Now a new innovation by researchers from the University of Toronto could reduce the energy consumption of heating, cooling, and lighting buildings. Inspired by the color-changing skin of squids, cuttlefish, and krill, researchers have developed a multi-layered fluidic system. These creatures can change the color of their skin between transparent and opaque states.
The newly developed system does energy savings by optimizing the wavelength, intensity, and dispersion of light transmitted through windows
Raphael Kay, the lead author of the study, said, “Buildings use a ton of energy to heat, cool, and illuminate the spaces inside them”

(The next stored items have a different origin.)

DFT results

Compound  Symmetry  System  Functional  Theoretical band gap [eV]
WTeO6  R-3  +3% biaxial strain in the (0001) plane  GLLB-SC  2.85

Calculated properties

| Crystal | Space group | Functional | Magnetization M [μB per atom] |
|---|---|---|---|
| C6H6Cl2CuN4 | P-1 | r2SCAN+rVV10 | 0.1 |
| SrCo2Ga2B | P4/mmm | DFT (r2SCAN) | 0.0 |
| Y4InSi | P2_1/m | DFT (r2SCAN) | 0.1 |
| MnIrBr6 | P-31m | r2SCAN+U+rVV10 | 0.5 |
| Mn3FeN | Pm-3m | DFT (r2SCAN) | 0.0 |
| Cs2VBr4F2 | C2/m | r2SCAN+U+rVV10 | 0.0 |
| Ca6Pb2N | Fm-3m | DFT (r2SCAN) | 0.1 |
| KTl2NpBr8 | C2/m | r2SCAN+rVV10 | 0.3 |
| VCrPd14 | P4/mmm | DFT (r2SCAN) | 0.0 |
| La2CoRuAl6 | Fm-3m | DFT (r2SCAN) | 0.0 |
| AgCu3O4 | P4_2/m | r2SCAN+U | 0.0 |
| ScHf5Co6 | Cmmm | DFT (r2SCAN) | 0.4 |
| La5Au3 | C2/m | DFT (r2SCAN) | 0.1 |
| Cu(O2)F | C222_1 | r2SCAN+rVV10 | 0.0 |
| NaY2OsO6 | P2_1/c | DFT (r2SCAN) | 0.0 |
| Ti2PdCu2Zn2 | R-3m | DFT (r2SCAN) | 0.0 |
| Ca2PbNpO6 | R3 | DFT (r2SCAN) | 0.0 |
| NaCu6InO8 | Pm-3 | DFT (r2SCAN) | 0.0 |
| TaNiSe5 | Cmcm | r2SCAN+rVV10 | 0.0 |
| ZnCo4Se8 | F-43m | DFT (r2SCAN) | 0.0 |
| KRhVS3 | P21/m | DFT (r2SCAN) | 0.0 |
| SrV2As2 | I4/mmm | DFT (r2SCAN) | 0.0 |
| Fe2NiIr6 | P4_2/mnm | DFT (r2SCAN) | 0.0 |
| ordered RbHg1.5Zn0.5F6 | R-3m | DFT (r2SCAN) | 0.0 |
| Co4B6O13 | I-43m | r2SCAN+U | 0.0 |
| Li5AmO6 | C2/m | DFT (r2SCAN) | 0.2 |
| Na3EuF6 | R-3 | DFT (r2SCAN) | 0.6 |
| Cs2OsCl6 | I4/mmm | r2SCAN+rVV10 | 0.0 |
| CaLa2Ni6 | P6/mmm | DFT (r2SCAN) | 0.0 |
| La3GdZr4O14 | R-3m | DFT (r2SCAN) | 0.3 |
| Sc3MgFe2 | P4/mmm | DFT (r2SCAN) | 0.0 |
| La8Bi3Sb3 | C2 | r2SCAN+rVV10 | 0.2 |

Simulation summary

Within r²SCAN, a (101) slab of Sc5ZrIn4 (P4/mmm, tetragonal) (9.7 Å film) is found to have a density of states within about 0.2 eV of the Fermi energy of 0.947 states/eV per atom. Within HISS, a freestanding sheet of In2Ga4Te5Se (Cm, monoclinic) (2 layers) is found to have an electron band mass of 0.26 m₀.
gas-phase dissociation GaMe(NMe2)2⁺ → GaMe(NMe2)⁺ + NMe2 by ωB97M-V//ωB97X-D3(BJ) (remark: not checked against measurements) => ΔE$_{diss}$(0 K) 1.99 eV
nickel monosilicide (#62), V_Ni–Cl complex, Cl coordinated by 5 Ni and 1 Si, one Si displaced from its lattice site onto the Ni sublattice by r²SCAN (remark: rough, from a coarse k-mesh) => relaxation volume 13.2 Å^3
gaseous Al(iPr)Cl2, name: dichloro(isopropyl)aluminium by CCSD(T)//ωB97X-D3(BJ) (remark: not checked against measurements) => EA (adiabatic) 0.91 eV, VDE (anion) 1.95 eV
the gas-phase dissociative ionization e⁻ + BF2(OH2) → BF(OH2) + F⁺ + 2 e⁻ by PBE0-D3(BJ)//ωB97X-D3(BJ) (remark: not checked against measurements; a ligand is only loosely held, with no true bond) => thermodynamic threshold (T = 0 K) 22.67 eV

Calculated properties

VASP (PBEsol, Makov-Payne) predicts that fourfold vacancy beside Sc and Al in HfO2 at Δμ(O) = −2 eV has a depth of the first electron of 0.595 eV, a relaxation energy of the first electron of 1.16 eV and a correlation energy U of 0.200 eV.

{"formula": "ScHf₂Co₃", "sg": "P3̄m1", "xc": "r2SCAN meta-GGA", "3d-projected electron count per Sc site in the occupied bands": 1.9, "centre of gravity of the occupied Sc 3d states with respect to the Fermi energy [eV]": -2.11, "5d-projected electron count per Hf site in the occupied bands": 3.2, "centre of gravity of the occupied Hf 5d states with respect to the Fermi energy [eV]": -2.45, "3d-projected electron count per Co site in the occupied bands": 7.8, "centre of gravity of the occupied Co 3d states with respect to the Fermi energy [eV]": -2.21}
{"formula": "Pt5TlAs", "sg": "P4/mmm", "xc": "r2SCAN meta-GGA", "imaginary part of the interband dielectric function at 3 eV": 14, "imaginary part of the interband dielectric function at 5 eV": 7.2}
{"formula": "Sr₂CdSbP", "sg": "Cmc2₁", "xc": "r2SCAN+rVV10", "m*h,a [mₑ]": 0.20, "hole effective mass along c [mₑ]": 1.5, "mh* (∥ b) [mₑ]": 1.8}
{"formula": "Na₂Co₂TeO₆", "sg": "C2/m", "xc": "r2SCAN+U", "mean combined spin moment of each Co atom and the polarization it induces [μB]": 3}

- monoclinic HfO2 (P2_1/c, No. 14): GGA-PBE volume 12 Å³ per atom [lab value: volume = 11.53 Å³/atom (diffraction)]
- tetragonal barium strontium titanium oxide BaSrTi2O6 (P4mm, No. 99), +1.6% biaxial strain parallel to (001): r²SCAN volume 13 Å³ per atom
- tetragonal Pd-Cd-In-Zn compound PdCdInZn (P4mm, No. 99): MACE-MPA-0 (machine-learned potential) volume 19 Å³ per atom
- orthorhombic Cd3SSeTe (Imm2, No. 44): MACE-MPA-0 (machine-learned potential) volume 31 Å³ per atom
{"compound": "CrIr3", "space_group": "Pm-3m", "system": "(111)-oriented surface", "method": "DFT-r2SCAN", "work function [eV]": 5.2}
{"compound": "Sm2Ru5Ga9", "space_group": "I4/mmm", "system": "(102)-oriented surface", "method": "DFT-r2SCAN", "work function [eV]": 4.3}
{"compound": "NiRh3Zn4", "space_group": "P4/mmm", "system": "(104) surface, no spin", "method": "DFT-r2SCAN", "work function [eV]": 4.8}
{"compound": "MnNb3S6", "space_group": "P6322", "system": "(0001)-oriented surface", "method": "r²SCAN+rVV10", "work function [eV]": 4.1}
{"compound": "CaAuBi", "space_group": "F-43m", "system": "(100) surface", "method": "DFT-r2SCAN", "work function [eV]": 3.6}
{"compound": "BaCu5As3", "space_group": "Cmcm", "system": "(021)-oriented surface", "method": "DFT-r2SCAN", "work function [eV]": 4.6}
{"compound": "Nd3Bi7", "space_group": "Immm", "system": "(013)-oriented surface", "method": "r²SCAN+rVV10", "work function [eV]": 4.0}
{"compound": "FeCo5Ga2", "space_group": "P4/mmm", "system": "(111)-oriented surface", "method": "DFT-r2SCAN", "work function [eV]": 4.4}
{"compound": "MgPt7", "space_group": "Fm-3m", "system": "(110)-oriented surface", "method": "DFT-r2SCAN", "work function [eV]": 5.0}
{"compound": "Nb5Ge3", "space_group": "I4/mcm", "system": "(411)-oriented surface", "method": "DFT-r2SCAN", "work function [eV]": 4.0}
{"compound": "MgPd4H4", "space_group": "I4/m", "system": "(121)-oriented surface", "method": "DFT-r2SCAN", "work function [eV]": 4.8}
{"compound": "Co2AlGe", "space_group": "Fm-3m", "system": "(211)-oriented surface", "method": "DFT-r2SCAN", "work function [eV]": 4.5}
{"compound": "Ta2V3C4", "space_group": "C2/m", "system": "(31-2)-oriented surface", "method": "DFT-r2SCAN", "work function [eV]": 4.0}
{"compound": "ScPd2B", "space_group": "P6222", "system": "(11-22)-oriented surface", "method": "DFT-r2SCAN", "work function [eV]": 4.3}
{"compound": "Fe2MoAl", "space_group": "Fm-3m", "system": "(110)-oriented surface", "method": "DFT-r2SCAN", "work function [eV]": 4.7}
{"compound": "Mn3Fe", "space_group": "Immm", "system": "(100) surface", "method": "DFT-r2SCAN", "work function [eV]": 3.8}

“If we can strategically control the amount, type, and direction of solar energy that enters our buildings, we can massively reduce the amount of work that we ask heaters, coolers, and lights to do.”
The prototype liquid window is made of flat sheets of plastic, each one of which has a network of millimeter-thick microchannels for pumping fluids. For controlling the type of light, such as visible or near-infrared wavelengths, different pigments can be pumped. Light transmission can also be enhanced by adding or removing fluids from each layer using tiny, digitally-controlled pumps.
“It’s simple and low-cost, but it also enables incredible combinatorial control. We can design liquid-state, dynamic building facades that do basically anything you’d like to do in terms of their optical properties,” said Kay.
“If we had just one layer that focuses on modulating the transmission of near-infrared light — so not even touching the visible part of the spectrum— we find that we could save about 25 percent annually on heating, cooling, and lighting energy over a static baseline. If we have two layers, infrared and visible, it’s more like 50 percent. These are very significant savings,” said Kay.
The paper was recently published in the journal PNAS.